PhD Defense: Learning the Physical World Structure from Data

Talk
Hadi Alzayer
Time: 
04.13.2026 12:00 to 14:00
Location: 

IRB 5105

Cameras capture rich signals that we often miss. In this thesis, we used our physical priors to explicitly extract information from those hidden signals, and used large-scale generative models to implicitly model the interaction between objects and their surrounding environments.In the first part, we used principles from computational photography to extract information from subtle motion, reflections, and defocus cues. We built systems to magnify subtle motion to make it easier for users to see, used unnoticed reflections to perform non-line-of-sight imaging, and adjusted the details of the scene to recover what was lost to defocus.
In the second part, we used large-scale generative models to directly learn the structure of the world without our physical priors. We trained an image editing model to understand the spatial relationship between objects in a scene and their environments by training on large-scale video data.

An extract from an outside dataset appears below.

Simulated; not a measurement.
{"formula": "K2SnO2", "space_group": "P2_12_12_1", "property": "infrared spectrum", "method": {"name": "r²SCAN, from the harmonic vibrations at Γ and the Born charges", "program": "dft", "known_error": "In our tests of r²SCAN on 200 measured infrared and Raman lines of 41 crystals, half of the frequencies were within 1.6% and nine in ten within 7%, soft ones worst, but no intensity was compared with a measurement."}, "notes": ["By symmetry, the optical modes are 15A, seen in Raman spectra alone; and 14B1 + 14B2 + 14B3, seen in both Raman and infrared spectra.", "Only a few kinds of bond are examined in naming a mode's motion, so it may also stretch others.", "The lines are at their harmonic, transverse frequencies. Stability away from Γ wasn't calculated. Intensities are areas, averaged over directions and for a mole of the formula as it's written. A relative one has the largest as 100, and is null where symmetry forbids the line. Brackets give the direction of the field that is absorbed. Only the main shares of the kinetic energy are given.", "The values leave out spin–orbit coupling.", "The remaining notes are on the crystal's structure and ground state.", "The gap in r²SCAN is typically 20 to 30% too narrow, by our tests."], "caution": "Some of these results are doubtful; see the notes after them.", "structure": {"cell": {"a": 5.574, "b": 7.226, "c": 10.799}, "sites": [["K", "4a", -0.0007, 0.1367, 0.2372], ["K", "4a", 0.0068, 0.1129, 0.9176], ["Sn", "4a", 0.0092, 0.608, 0.94], ["O", "4a", 0.0132, 0.4091, 0.0694], ["O", "4a", 0.1308, 0.3159, 0.4487]], "relaxed_in": "r²SCAN", "starting_structure": "a calculated one from the Materials Cloud three-dimensional crystals database, as copied in the data set Massive Atomic Diversity"}, "values": {"infrared_active_lines": 42, "strongest_line_cm-1": 489, "its_intensity_km_per_mol": 561, "total_intensity_km_per_mol": 2143, "highest_polar_longitudinal_frequency_cm-1": 624, "lines": [{"frequency_cm-1": 41, "symmetry": "A", "relative_intensity": null, "raman_active": true, "kinetic_energy": "Sn 65%, K 20%, O 15%"}, {"frequency_cm-1": 46, "symmetry": "B1 (∥ c)", "relative_intensity": 0, "raman_active": true, "kinetic_energy": "Sn 72%, K 15%"}, {"frequency_cm-1": 54, "symmetry": "B2 (∥ b)", "relative_intensity": 3, "raman_active": true, "kinetic_energy": "K 48%, Sn 40%"}, {"frequency_cm-1": 64, "symmetry": "A", "relative_intensity": null, "raman_active": true, "kinetic_energy": "K 84%"}, {"frequency_cm-1": 68, "symmetry": "B3 (∥ a)", "relative_intensity": 0, "raman_active": true, "kinetic_energy": "K 41%, Sn 37%, O 23%"}, {"frequency_cm-1": 75, "symmetry": "B2 (∥ b)", "relative_intensity": 0, "raman_active": true, "kinetic_energy": "K 97%"}, {"frequency_cm-1": 75, "symmetry": "B1 (∥ c)", "relative_intensity": 0, "raman_active": true, "kinetic_energy": "K 98%"}, {"frequency_cm-1": 77, "symmetry": "A", "relative_intensity": null, "raman_active": true, "kinetic_energy": "K 51%, Sn 26%, O 22%"}, {"frequency_cm-1": 81, "symmetry": "A", "relative_intensity": null, "raman_active": true, "kinetic_energy": "K 80%, Sn 15%"}, {"frequency_cm-1": 85, "symmetry": "B3 (∥ a)", "relative_intensity": 5, "raman_active": true, "kinetic_energy": "K 51%, Sn 35%"}, {"frequency_cm-1": 97, "symmetry": "B2 (∥ b)", "relative_intensity": 1, "raman_active": true, "kinetic_energy": "Sn 48%, K 40%"}, {"frequency_cm-1": 99, "symmetry": "B3 (∥ a)", "relative_intensity": 2, "raman_active": true, "kinetic_energy": "K 70%, Sn 22%"}, {"frequency_cm-1": 101, "symmetry": "A", "relative_intensity": null, "raman_active": true, "kinetic_energy": "Sn 46%, K 42%"}, {"frequency_cm-1": 102, "symmetry": "B1 (∥ c)", "relative_intensity": 0, "raman_active": true, "kinetic_energy": "K 69%, O 18%"}, {"frequency_cm-1": 103, "symmetry": "B3 (∥ a)", "relative_intensity": 0, "raman_active": true, "kinetic_energy": "Sn 48%, K 43%"}, {"frequency_cm-1": 114, "symmetry": "B2 (∥ b)", "relative_intensity": 0, "raman_active": true, "kinetic_energy": "K 79%"}, {"frequency_cm-1": 117, "symmetry": "A", "relative_intensity": null, "raman_active": true, "kinetic_energy": "K 55%, Sn 34%"}, {"frequency_cm-1": 119, "symmetry": "B2 (∥ b)", "relative_intensity": 0, "raman_active": true, "kinetic_energy": "K 79%, Sn 16%"}, {"frequency_cm-1": 123, "symmetry": "B1 (∥ c)", "relative_intensity": 0, "raman_active": true, "kinetic_energy": "K 58%, Sn 34%"}, {"frequency_cm-1": 130, "symmetry": "A", "relative_intensity": null, "raman_active": true, "kinetic_energy": "K 81%"}, {"frequency_cm-1": 130, "symmetry": "B2 (∥ b)", "relative_intensity": 0, "raman_active": true, "kinetic_energy": "K 68%, Sn 23%"}, {"frequency_cm-1": 134, "symmetry": "B1 (∥ c)", "relative_intensity": 8, "raman_active": true, "kinetic_energy": "K 85%"}, {"frequency_cm-1": 135, "symmetry": "B3 (∥ a)", "relative_intensity": 0, "raman_active": true, "kinetic_energy": "K 81%, Sn 16%"}, {"frequency_cm-1": 144, "symmetry": "A", "relative_intensity": null, "raman_active": true, "kinetic_energy": "K 84%"}, {"frequency_cm-1": 145, "symmetry": "B1 (∥ c)", "relative_intensity": 1, "raman_active": true, "kinetic_energy": "K 67%, Sn 25%"}, {"frequency_cm-1": 151, "symmetry": "B3 (∥ a)", "relative_intensity": 3, "raman_active": true, "kinetic_energy": "K 69%, Sn 18%"}, {"frequency_cm-1": 156, "symmetry": "B3 (∥ a)", "relative_intensity": 0, "raman_active": true, "kinetic_energy": "K 97%"}, {"frequency_cm-1": 162, "symmetry": "B2 (∥ b)", "relative_intensity": 2, "raman_active": true, "kinetic_energy": "K 62%, Sn 32%"}, {"frequency_cm-1": 167, "symmetry": "B2 (∥ b)", "relative_intensity": 0, "raman_active": true, "kinetic_energy": "K 65%, Sn 24%"}, {"frequency_cm-1": 170, "symmetry": "B1 (∥ c)", "relative_intensity": 0, "raman_active": true, "kinetic_energy": "K 54%, Sn 32%"}, {"frequency_cm-1": 173, "symmetry": "A", "relative_intensity": null, "raman_active": true, "kinetic_energy": "K 55%, O 29%, Sn 16%"}, {"frequency_cm-1": 179, "symmetry": "B3 (∥ a)", "relative_intensity": 11, "raman_active": true, "kinetic_energy": "O 67%, K 33%"}, {"frequency_cm-1": 181, "symmetry": "B1 (∥ c)", "relative_intensity": 4, "raman_active": true, "kinetic_energy": "K 87%"}, {"frequency_cm-1": 181, "symmetry": "A", "relative_intensity": null, "raman_active": true, "kinetic_energy": "O 50%, K 42%"}, {"frequency_cm-1": 193, "symmetry": "B3 (∥ a)", "relative_intensity": 0, "raman_active": true, "kinetic_energy": "K 73%, Sn 20%"}, {"frequency_cm-1": 204, "symmetry": "B2 (∥ b)", "relative_intensity": 17, "raman_active": true, "kinetic_energy": "O 72%, K 23%"}, {"frequency_cm-1": 207, "symmetry": "B1 (∥ c)", "relative_intensity": 1, "raman_active": true, "kinetic_energy": "O 67%, K 28%"}, {"frequency_cm-1": 244, "symmetry": "B1 (∥ c)", "relative_intensity": 0, "raman_active": true, "kinetic_energy": "O 88%"}, {"frequency_cm-1": 244, "symmetry": "B2 (∥ b)", "relative_intensity": 2, "raman_active": true, "kinetic_energy": "O 89%"}, {"frequency_cm-1": 264, "symmetry": "A", "relative_intensity": null, "raman_active": true, "kinetic_energy": "O 90%"}, {"frequency_cm-1": 266, "symmetry": "B3 (∥ a)", "relative_intensity": 8, "raman_active": true, "kinetic_energy": "O 91%"}, {"frequency_cm-1": 296, "symmetry": "A", "relative_intensity": null, "raman_active": true, "kinetic_energy": "O 92%"}, {"frequency_cm-1": 304, "symmetry": "B3 (∥ a)", "relative_intensity": 19, "raman_active": true, "kinetic_energy": "O 89%"}, {"frequency_cm-1": 323, "symmetry": "B1 (∥ c)", "relative_intensity": 21, "raman_active": true, "kinetic_energy": "O 92%"}, {"frequency_cm-1": 327, "symmetry": "B3 (∥ a)", "relative_intensity": 5, "raman_active": true, "kinetic_energy": "O 77%, Sn 22%"}, {"frequency_cm-1": 329, "symmetry": "B2 (∥ b)", "relative_intensity": 1, "raman_active": true, "kinetic_energy": "O 92%"}, {"frequency_cm-1": 331, "symmetry": "A", "relative_intensity": null, "raman_active": true, "kinetic_energy": "O 77%, Sn 22%"}, {"frequency_cm-1": 385, "symmetry": "B1 (∥ c)", "relative_intensity": 12, "raman_active": true, "kinetic_energy": "O 85%"}, {"frequency_cm-1": 397, "symmetry": "B2 (∥ b)", "relative_intensity": 18, "raman_active": true, "kinetic_energy": "O 86%"}, {"frequency_cm-1": 488, "symmetry": "A", "relative_intensity": null, "raman_active": true, "kinetic_energy": "O 93%", "motion": "stretches Sn–O"}, {"frequency_cm-1": 489, "symmetry": "B3 (∥ a)", "relative_intensity": 100, "raman_active": true, "kinetic_energy": "O 93%", "motion": "stretches Sn–O"}, {"frequency_cm-1": 509, "symmetry": "B1 (∥ c)", "relative_intensity": 10, "raman_active": true, "kinetic_energy": "O 88%", "motion": "stretches Sn–O"}, {"frequency_cm-1": 514, "symmetry": "B2 (∥ b)", "relative_intensity": 87, "raman_active": true, "kinetic_energy": "O 90%", "motion": "stretches Sn–O"}, {"frequency_cm-1": 563, "symmetry": "A", "relative_intensity": null, "raman_active": true, "kinetic_energy": "O 90%", "motion": "stretches Sn–O"}, {"frequency_cm-1": 569, "symmetry": "B3 (∥ a)", "relative_intensity": 0, "raman_active": true, "kinetic_energy": "O 90%", "motion": "stretches Sn–O"}, {"frequency_cm-1": 597, "symmetry": "B1 (∥ c)", "relative_intensity": 35, "raman_active": true, "kinetic_energy": "O 94%", "motion": "stretches Sn–O"}, {"frequency_cm-1": 619, "symmetry": "B2 (∥ b)", "relative_intensity": 0, "raman_active": true, "kinetic_energy": "O 93%", "motion": "stretches Sn–O"}]}, "ground_state": {"method": "r²SCAN", "program": "dft", "energy_above_hull_meV_per_atom": 0, "magnetic_order": "none"}, "notes_on_the_results": {"notes": ["The second strongest line, at 514 cm⁻¹, is 87% as strong as the strongest, so a small error could make them change places.", "The Born charges, as means over directions and each element's atoms, are 1.16 for K, 1.71 for Sn and −2.02 for O. A line's dipole needn't follow from the mean Born charges, since their principal values run from 0.87 to 1.44 for K, from 1.33 to 2.20 for Sn and from −3.72 to −1.03 for O."]}, "run_times": {"this_property": ["r²SCAN DFPT Γ-point phonons, permittivity and Born charges with their ground state (20 atoms, 36 k-points, further k-points of its own for the field's response): 6 s on one H100 GPU."]}}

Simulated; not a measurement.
{"material": "amorphous Al₈₆Hf₁₄ oxynitride with 26% N", "family": "amorphous high-κ oxides", "design": {"base": "Al", "second": "Hf", "second_percent": 14, "third": null, "third_percent": 0, "fourth": null, "fourth_percent": 0, "nitrogen": 26}, "nominal_atomic_percent": {"Al": 35.99, "Hf": 5.86, "N": 15.12, "O": 43.03}, "method": "One cell of this glass, which learned potentials quenched from the melt and DFT then relaxed. One cell's values scatter about the glass's. Springs kept the hot anions from pairing. So fast a quench leaves more disorder than a real glass has, and the composition may really crystallise or unmix. VASP then calculated the cells in r²SCAN+rVV10 at one k-point, without spin. A cell counts as relaxed if no force is over 0.15 eV/Å. A learned potential proposes how the ions follow a strain or a field, and directions in which it slides are pinned. That can leave one cell's modulus a fifth too high. The moduli are Voigt's averages, an upper bound. Neighbours are counted within 1.32 times the cation's usual distance to its three nearest anions, and their means are over the cations. The mean bond length averages each kind of bond's median. The formation energy is from the elements' crystals and molecules, whose runs had their own cutoff and k-meshes, with no correction. The electrons' responses are plain r²SCAN's. The spectrum is of independent electrons on a finer mesh, with the empty bands raised by HSE06's shift. Tauc's line is fitted where α is 30,000 to 200,000 per cm, and no gap is given where it ends well below the cells' lowest transitions. The index is at 633 nm, from ε∞ in a finite field, with that spectrum's dispersion.", "check_against_measurements": {"summary": "Against measurements on dense films and bulk glasses of oxides and oxynitrides, this method's mean error, and its root-mean-square error in a change, were: density 1% low and 5% (45 cases); Young's modulus 18% low and 21% (29 cases); index 1% high and 3% (34 cases); dielectric constant κ 3% low and 37% (76 cases); Tauc gap 13% low and 23% (31 cases, and 1 with no value). Over amorphous materials of all sorts, they were 1% high and 2% for 50 bond lengths, and 1% high and 13% for 53 coordination numbers. No formation energy or thermal conductivity was compared.", "properties": {"density": {"bar": "met", "least_change_taken_as_resolved": "12%"}, "Young's modulus": {"bar": "missed, with an error in a change of 21% (23% among films), against a bar of 11% and 64% for predicting no change", "least_change_taken_as_resolved": "26%"}, "refractive index": {"bar": "missed, with an error in a change of 4.1% among films, against a bar of 3.5% and 19% for predicting no change", "least_change_taken_as_resolved": "7%"}, "dielectric constant κ": {"bar": "missed, with an error in a change of 37% (45% among films), against a bar of 15% and 90% for predicting no change", "least_change_taken_as_resolved": "57%"}, "Tauc gap": {"bar": "missed, with an error in a change of 23%, against a bar of 9% and 39% for predicting no change", "least_change_taken_as_resolved": "26%"}, "mean bond length": {"bar": "missed, with an error in a change of 2.7% among films, against a bar of 2% and 22% for predicting no change", "least_change_taken_as_resolved": "4%"}, "mean coordination number": {"bar": "missed, with an error in a change of 13% (15% among films), against a bar of 10% and 69% for predicting no change", "least_change_taken_as_resolved": "17%"}}}, "atoms_in_the_cell": {"Al": 37, "Hf": 5, "N": 15, "O": 43}, "density_g_per_cm3": 4.212, "youngs_modulus_gpa": 188.401, "mean_coordination": 4.619, "mean_bond_length_angstrom": 1.879, "formation_energy_ev_per_atom": -2.767, "static_dielectric_constant": 10.463, "refractive_index": 1.861, "tauc_gap_ev": 5.069, "bulk_modulus_gpa": 154.109, "shear_modulus_gpa": 72.672, "electronic_dielectric_constant": 3.38, "hse06_gap_between_levels_at_gamma_ev": 4.523, "failures": [], "structure_from_the_learned_potential": {"cubic_cell_side_angstrom": 10.329, "positions_angstrom": {"Al": [[0.891, 4.95, 3.697], [2.299, 7.723, 0.06], [4.248, 8.711, 6.814], [7.36, 5.832, 9.097], [4.633, 6.396, 4.579], [1.196, 8.834, 7.763], [1.738, 7.849, 3.135], [4.517, 8.477, 2.104], [3.538, 4.787, 10.076], [8.661, 9.213, 6.668], [0.798, 4.038, 6.646], [5.21, 7.378, 9.591], [8.93, 8.417, 3.772], [1.936, 10.176, 0.867], [3.819, 3.788, 2.636], [6.715, 7.258, 6.354], [6.267, 4.084, 0.673], [0.533, 5.359, 1.136], [4.932, 1.156, 1.44], [0.696, 10.31, 4.866], [6.432, 9.769, 8.772], [8.535, 3.503, 2.417], [8.412, 1.149, 4.388], [10.168, 5.988, 8.901], [6.665, 6.376, 2.048], [8.25, 3.535, 7.904], [3.535, 10.252, 9.113], [7.006, 9.323, 1.759], [3.319, 3.828, 5.258], [4.716, 5.391, 7.505], [7.616, 1.508, 10.223], [0.925, 3.596, 9.601], [2.84, 1.189, 6.256], [9.582, 6.444, 6.286], [9.874, 0.747, 2.049], [2.206, 6.617, 5.87], [1.63, 2.017, 3.326]], "Hf": [[5.154, 2.467, 7.703], [4.95, 0.765, 4.366], [6.422, 3.762, 4.818], [10.21, 1.252, 7.801], [9.321, 8.81, 9.964]], "N": [[0.409, 8.734, 4.016], [9.728, 9.568, 8.148], [4.613, 2.544, 5.61], [5.45, 10.052, 2.561], [0.622, 5.485, 5.454], [2.251, 3.712, 3.62], [4.765, 8.985, 8.606], [8.453, 7.712, 5.543], [7.093, 4.59, 2.293], [6.042, 6.534, 8.016], [1.972, 9.271, 9.416], [4.358, 4.046, 8.649], [2.697, 8.57, 1.704], [3.599, 5.463, 6.111], [7.631, 9.905, 0.036]], "O": [[2.319, 0.843, 4.45], [2.891, 7.144, 4.292], [8.777, 2.002, 1.359], [6.275, 6.021, 0.263], [0.764, 6.834, 10.309], [9.268, 0.285, 5.738], [4.082, 10.179, 5.894], [8.629, 1.979, 8.826], [9.874, 4.601, 10.149], [8.408, 10.133, 3.026], [9.699, 3.017, 6.846], [6.754, 0.994, 4.934], [0.303, 7.198, 7.553], [3.522, 1.23, 7.933], [10.104, 4.287, 2.478], [7.848, 7.761, 2.4], [6.868, 3.349, 6.796], [1.353, 0.105, 6.639], [1.103, 6.294, 2.545], [7.265, 4.067, 9.396], [6.446, 5.674, 5.344], [0.069, 9.688, 1.069], [8.172, 2.903, 4.074], [3.585, 6.585, 9.879], [2.029, 2.868, 6.242], [5.191, 7.818, 5.636], [10.265, 1.375, 3.768], [2.584, 8.037, 6.891], [1.04, 1.948, 9.173], [6.232, 1.169, 8.77], [5.21, 7.02, 2.937], [4.492, 4.269, 1.114], [3.619, 0.628, 0.397], [1.114, 4.735, 8.231], [6.201, 2.212, 0.775], [1.353, 1.298, 1.754], [8.656, 6.963, 9.563], [8.777, 5.365, 7.623], [7.081, 9.024, 7.319], [4.302, 2.095, 2.794], [4.671, 4.598, 3.932], [5.65, 8.311, 0.742], [1.978, 4.353, 0.48]]}}, "structure_relaxed_by_dft": {"cubic_cell_side_angstrom": 10.321, "positions_angstrom": {"Al": [[0.883, 4.952, 3.691], [2.294, 7.722, 0.064], [4.25, 8.692, 6.814], [7.344, 5.816, 9.086], [4.636, 6.385, 4.575], [1.199, 8.836, 7.757], [1.74, 7.847, 3.133], [4.519, 8.469, 2.104], [3.526, 4.78, 10.073], [8.657, 9.206, 6.665], [0.797, 4.036, 6.636], [5.207, 7.366, 9.59], [8.93, 8.406, 3.766], [1.932, 10.178, 0.863], [3.811, 3.783, 2.638], [6.713, 7.25, 6.345], [6.249, 4.074, 0.666], [0.515, 5.367, 1.136], [4.933, 1.157, 1.445], [0.711, 10.301, 4.871], [6.438, 9.748, 8.769], [8.518, 3.497, 2.411], [8.41, 1.145, 4.391], [10.145, 5.984, 8.89], [6.657, 6.364, 2.045], [8.239, 3.528, 7.88], [3.536, 10.25, 9.109], [7.013, 9.306, 1.746], [3.317, 3.824, 5.253], [4.7, 5.386, 7.513], [7.619, 1.507, 10.206], [0.913, 3.591, 9.602], [2.848, 1.2, 6.256], [9.572, 6.444, 6.283], [9.867, 0.745, 2.055], [2.206, 6.615, 5.86], [1.628, 2.018, 3.322]], "Hf": [[5.164, 2.463, 7.697], [4.935, 0.753, 4.365], [6.415, 3.759, 4.782], [10.204, 1.263, 7.772], [9.342, 8.785, 9.956]], "N": [[0.414, 8.725, 4.022], [9.724, 9.569, 8.145], [4.594, 2.531, 5.611], [5.457, 10.045, 2.556], [0.623, 5.49, 5.451], [2.242, 3.715, 3.622], [4.761, 8.972, 8.608], [8.446, 7.704, 5.53], [7.069, 4.573, 2.304], [6.028, 6.53, 8.009], [1.97, 9.274, 9.415], [4.354, 4.035, 8.651], [2.699, 8.573, 1.706], [3.599, 5.459, 6.106], [7.646, 9.895, 0.031]], "O": [[2.333, 0.848, 4.443], [2.893, 7.135, 4.281], [8.774, 2.001, 1.356], [6.265, 6.0, 0.264], [0.738, 6.852, 10.302], [9.263, 0.288, 5.741], [4.077, 10.161, 5.901], [8.633, 1.986, 8.811], [9.851, 4.605, 10.142], [8.408, 10.123, 3.024], [9.682, 3.022, 6.816], [6.746, 0.984, 4.919], [0.288, 7.203, 7.554], [3.529, 1.233, 7.93], [10.078, 4.298, 2.476], [7.856, 7.742, 2.395], [6.857, 3.351, 6.771], [1.365, 0.11, 6.634], [1.088, 6.301, 2.541], [7.254, 4.049, 9.381], [6.45, 5.669, 5.33], [0.073, 9.679, 1.079], [8.172, 2.892, 4.067], [3.576, 6.577, 9.885], [2.021, 2.862, 6.237], [5.192, 7.811, 5.623], [10.264, 1.368, 3.773], [2.58, 8.029, 6.886], [1.05, 1.948, 9.154], [6.244, 1.159, 8.756], [5.209, 7.008, 2.935], [4.48, 4.261, 1.117], [3.621, 0.636, 0.402], [1.091, 4.728, 8.225], [6.199, 2.207, 0.771], [1.349, 1.31, 1.747], [8.625, 6.961, 9.547], [8.763, 5.361, 7.618], [7.079, 9.004, 7.313], [4.312, 2.096, 2.802], [4.655, 4.597, 3.934], [5.662, 8.295, 0.748], [1.96, 4.366, 0.485]]}}, "run_times": ["melt and quench on the learned potential PET-MAD-S 1.6 (with VASP's single points, to correct its pressure), 6 runs (98 to 103 atoms): 4,497 to 4,785 s each on 4 vCPUs (AMD EPYC).", "r²SCAN+rVV10 relaxation in VASP, 6 runs (98 to 103 atoms): 131 to 346 s each on 16 vCPUs (AMD EPYC, Intel Xeon).", "r²SCAN response to a field in VASP, 4 runs (98 to 100 atoms): 561 to 904 s each on 16 vCPUs (AMD EPYC, Intel Xeon).", "r²SCAN+rVV10 force constants in VASP, 4 runs (98 to 100 atoms): 369 to 542 s each on 16 vCPUs (AMD EPYC, Intel Xeon).", "r²SCAN+rVV10 elastic constants in VASP, 6 runs (98 to 103 atoms): 464 to 977 s each on 16 vCPUs (AMD EPYC, Intel Xeon).", "HSE06 levels in VASP, 4 runs (98 to 100 atoms): 99 to 140 s each on 16 vCPUs (AMD EPYC, Intel Xeon).", "r²SCAN optical spectrum in VASP, 4 runs (98 to 100 atoms): 264 to 333 s each on 16 vCPUs (Intel Xeon)."]}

We then moved from the image space to 3D, by building a large generative model that implicitly captures the material, illumination, and geometry of objects, bypassing traditional graphics pipelines. We then generalized the 3D generative prior beyond lighting to 3D spatial editing and stylization. Finally, we moved from static to dynamic scenes, by training a video model that simulates the interaction between embodied agents and their environments in a general embodiment-agnostic setting.